| Brief |
List every abbreviation that the article about transmission rates below gives in parentheses, each with the full wording it stands for.

| Source extract |
Solving the dilemma.
Fortnightly Magazine - April 2004

Commission Watch

Solving the dilemma.

The rationale from the Federal Energy Regulatory Commission (FERC) for eliminating through-and-out (T&O) rates while simultaneously imposing a Seams Elimination Charge/Cost Adjustment/Assignment (SECA) is an acknowledgement that FERC is conflicted on a fundamental economic principle: regional transmission organization (RTO) loads use the transmission systems of exporting RTOs; therefore, it is correct for importing customers to compensate exporting RTOs for the use of their transmission systems. It is unfair for importing loads to get "free" transmission service from neighboring exporting RTOs. At the same time, FERC is convinced that T&O rates have a negative impact on electricity markets. As a result, FERC wants to eliminate direct T&O charges while at the same time compensating exporting transmissions systems through inefficient uplift charges.

This view was first expressed by FERC in its Notice of Proposed Rulemaking (NOPR) in 2002. 1 FERC proposed eliminating T&O charges, instead charging all customers in an importing region for the exporting region's embedded transmission costs associated with imports. This would be done on an after-the-fact basis based upon the amount of power the region imported. But customers-not regions-import power.

| Dataset |
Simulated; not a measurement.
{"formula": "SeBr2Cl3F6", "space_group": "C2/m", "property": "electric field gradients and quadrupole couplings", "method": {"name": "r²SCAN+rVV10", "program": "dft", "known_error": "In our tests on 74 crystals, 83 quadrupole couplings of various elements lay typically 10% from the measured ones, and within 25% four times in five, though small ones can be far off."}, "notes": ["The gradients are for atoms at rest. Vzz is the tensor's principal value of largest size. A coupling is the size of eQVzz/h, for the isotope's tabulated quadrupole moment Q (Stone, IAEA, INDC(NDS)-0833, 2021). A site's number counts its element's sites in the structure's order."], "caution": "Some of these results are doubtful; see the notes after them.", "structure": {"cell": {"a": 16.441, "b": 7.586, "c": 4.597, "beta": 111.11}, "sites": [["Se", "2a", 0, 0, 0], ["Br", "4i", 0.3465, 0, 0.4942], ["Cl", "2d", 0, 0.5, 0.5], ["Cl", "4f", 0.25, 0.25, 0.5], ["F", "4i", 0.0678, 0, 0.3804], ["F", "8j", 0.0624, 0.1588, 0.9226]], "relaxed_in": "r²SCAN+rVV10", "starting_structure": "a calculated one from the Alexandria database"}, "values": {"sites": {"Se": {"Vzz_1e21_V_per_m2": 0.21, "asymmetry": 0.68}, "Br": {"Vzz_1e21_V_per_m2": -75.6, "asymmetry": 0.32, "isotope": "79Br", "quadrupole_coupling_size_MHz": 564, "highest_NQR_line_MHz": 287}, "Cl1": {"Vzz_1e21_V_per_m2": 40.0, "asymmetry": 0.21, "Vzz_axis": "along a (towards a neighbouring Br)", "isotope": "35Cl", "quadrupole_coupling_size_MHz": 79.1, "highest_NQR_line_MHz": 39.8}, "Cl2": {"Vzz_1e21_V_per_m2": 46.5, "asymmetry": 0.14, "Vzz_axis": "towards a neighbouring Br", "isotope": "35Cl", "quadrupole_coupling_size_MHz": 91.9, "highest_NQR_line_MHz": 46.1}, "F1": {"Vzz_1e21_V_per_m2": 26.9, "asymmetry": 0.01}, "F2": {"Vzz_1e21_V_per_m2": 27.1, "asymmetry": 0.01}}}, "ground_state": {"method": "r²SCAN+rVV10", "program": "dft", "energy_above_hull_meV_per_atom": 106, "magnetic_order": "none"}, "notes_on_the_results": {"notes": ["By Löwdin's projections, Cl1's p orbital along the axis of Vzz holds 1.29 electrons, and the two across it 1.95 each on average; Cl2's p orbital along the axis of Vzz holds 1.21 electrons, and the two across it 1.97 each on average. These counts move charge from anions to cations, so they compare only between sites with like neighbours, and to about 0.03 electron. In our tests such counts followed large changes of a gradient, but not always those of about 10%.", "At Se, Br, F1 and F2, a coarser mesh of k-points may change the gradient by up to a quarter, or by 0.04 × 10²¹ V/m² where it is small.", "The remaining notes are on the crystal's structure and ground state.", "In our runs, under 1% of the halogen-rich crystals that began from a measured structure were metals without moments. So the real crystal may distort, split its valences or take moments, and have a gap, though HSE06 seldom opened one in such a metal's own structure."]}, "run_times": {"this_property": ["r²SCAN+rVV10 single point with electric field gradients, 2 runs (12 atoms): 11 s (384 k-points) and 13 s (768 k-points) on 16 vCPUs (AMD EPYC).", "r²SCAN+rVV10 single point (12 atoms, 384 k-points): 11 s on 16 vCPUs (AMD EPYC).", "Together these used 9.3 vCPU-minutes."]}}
---
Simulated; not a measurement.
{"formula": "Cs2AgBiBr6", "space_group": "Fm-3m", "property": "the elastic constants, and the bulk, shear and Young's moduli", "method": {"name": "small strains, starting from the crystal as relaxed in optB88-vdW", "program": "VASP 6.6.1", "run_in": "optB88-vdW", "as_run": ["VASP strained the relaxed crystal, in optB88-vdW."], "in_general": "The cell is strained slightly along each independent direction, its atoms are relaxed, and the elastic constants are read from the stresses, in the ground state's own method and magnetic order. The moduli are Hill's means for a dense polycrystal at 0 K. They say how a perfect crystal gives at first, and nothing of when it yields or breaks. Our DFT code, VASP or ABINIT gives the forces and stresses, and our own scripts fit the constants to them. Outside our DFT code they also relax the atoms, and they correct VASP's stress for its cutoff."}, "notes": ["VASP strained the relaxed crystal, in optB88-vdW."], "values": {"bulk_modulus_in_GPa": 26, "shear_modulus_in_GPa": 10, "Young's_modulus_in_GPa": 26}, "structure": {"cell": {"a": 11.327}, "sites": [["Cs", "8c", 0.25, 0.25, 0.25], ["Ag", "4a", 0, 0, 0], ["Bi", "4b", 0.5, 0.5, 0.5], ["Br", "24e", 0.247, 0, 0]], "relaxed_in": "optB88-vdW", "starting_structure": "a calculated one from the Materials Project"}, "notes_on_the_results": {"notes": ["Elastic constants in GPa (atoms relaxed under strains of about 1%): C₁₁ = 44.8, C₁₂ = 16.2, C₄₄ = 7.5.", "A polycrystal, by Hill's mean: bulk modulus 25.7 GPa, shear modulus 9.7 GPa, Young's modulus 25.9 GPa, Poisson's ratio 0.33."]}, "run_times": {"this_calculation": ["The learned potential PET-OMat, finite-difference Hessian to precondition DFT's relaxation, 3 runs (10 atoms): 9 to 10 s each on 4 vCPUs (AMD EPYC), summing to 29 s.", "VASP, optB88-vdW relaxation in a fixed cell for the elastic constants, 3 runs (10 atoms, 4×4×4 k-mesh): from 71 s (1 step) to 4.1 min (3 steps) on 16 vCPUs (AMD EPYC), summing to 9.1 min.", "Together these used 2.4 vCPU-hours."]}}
...
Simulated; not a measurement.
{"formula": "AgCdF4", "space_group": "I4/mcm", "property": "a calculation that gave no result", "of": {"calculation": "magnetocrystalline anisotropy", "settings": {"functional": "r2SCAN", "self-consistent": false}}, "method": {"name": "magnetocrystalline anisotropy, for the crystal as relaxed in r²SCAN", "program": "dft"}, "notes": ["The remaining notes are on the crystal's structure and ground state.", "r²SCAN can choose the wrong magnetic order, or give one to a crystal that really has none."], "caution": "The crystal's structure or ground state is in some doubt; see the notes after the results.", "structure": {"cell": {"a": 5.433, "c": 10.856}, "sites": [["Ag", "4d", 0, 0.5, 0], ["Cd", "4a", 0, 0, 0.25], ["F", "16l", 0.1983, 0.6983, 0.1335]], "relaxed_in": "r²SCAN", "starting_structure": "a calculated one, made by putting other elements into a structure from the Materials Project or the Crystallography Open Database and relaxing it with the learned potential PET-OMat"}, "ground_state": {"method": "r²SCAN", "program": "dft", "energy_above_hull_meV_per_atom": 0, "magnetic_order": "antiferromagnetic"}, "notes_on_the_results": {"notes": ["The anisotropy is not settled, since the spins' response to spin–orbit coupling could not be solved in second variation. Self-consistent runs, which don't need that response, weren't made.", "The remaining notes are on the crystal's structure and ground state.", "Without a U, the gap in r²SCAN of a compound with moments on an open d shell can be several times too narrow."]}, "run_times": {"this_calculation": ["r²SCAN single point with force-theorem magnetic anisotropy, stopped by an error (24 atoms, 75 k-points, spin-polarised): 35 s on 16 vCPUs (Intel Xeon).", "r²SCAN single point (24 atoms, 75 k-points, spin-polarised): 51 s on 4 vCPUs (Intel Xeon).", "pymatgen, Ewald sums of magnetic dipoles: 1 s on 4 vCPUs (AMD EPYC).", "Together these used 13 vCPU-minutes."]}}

| Task result |
- FERC: Federal Energy Regulatory Commission
- T&O: through-and-out
- SECA: Seams Elimination Charge/Cost Adjustment/Assignment
- RTO: regional transmission organization
- NOPR: Notice of Proposed Rulemaking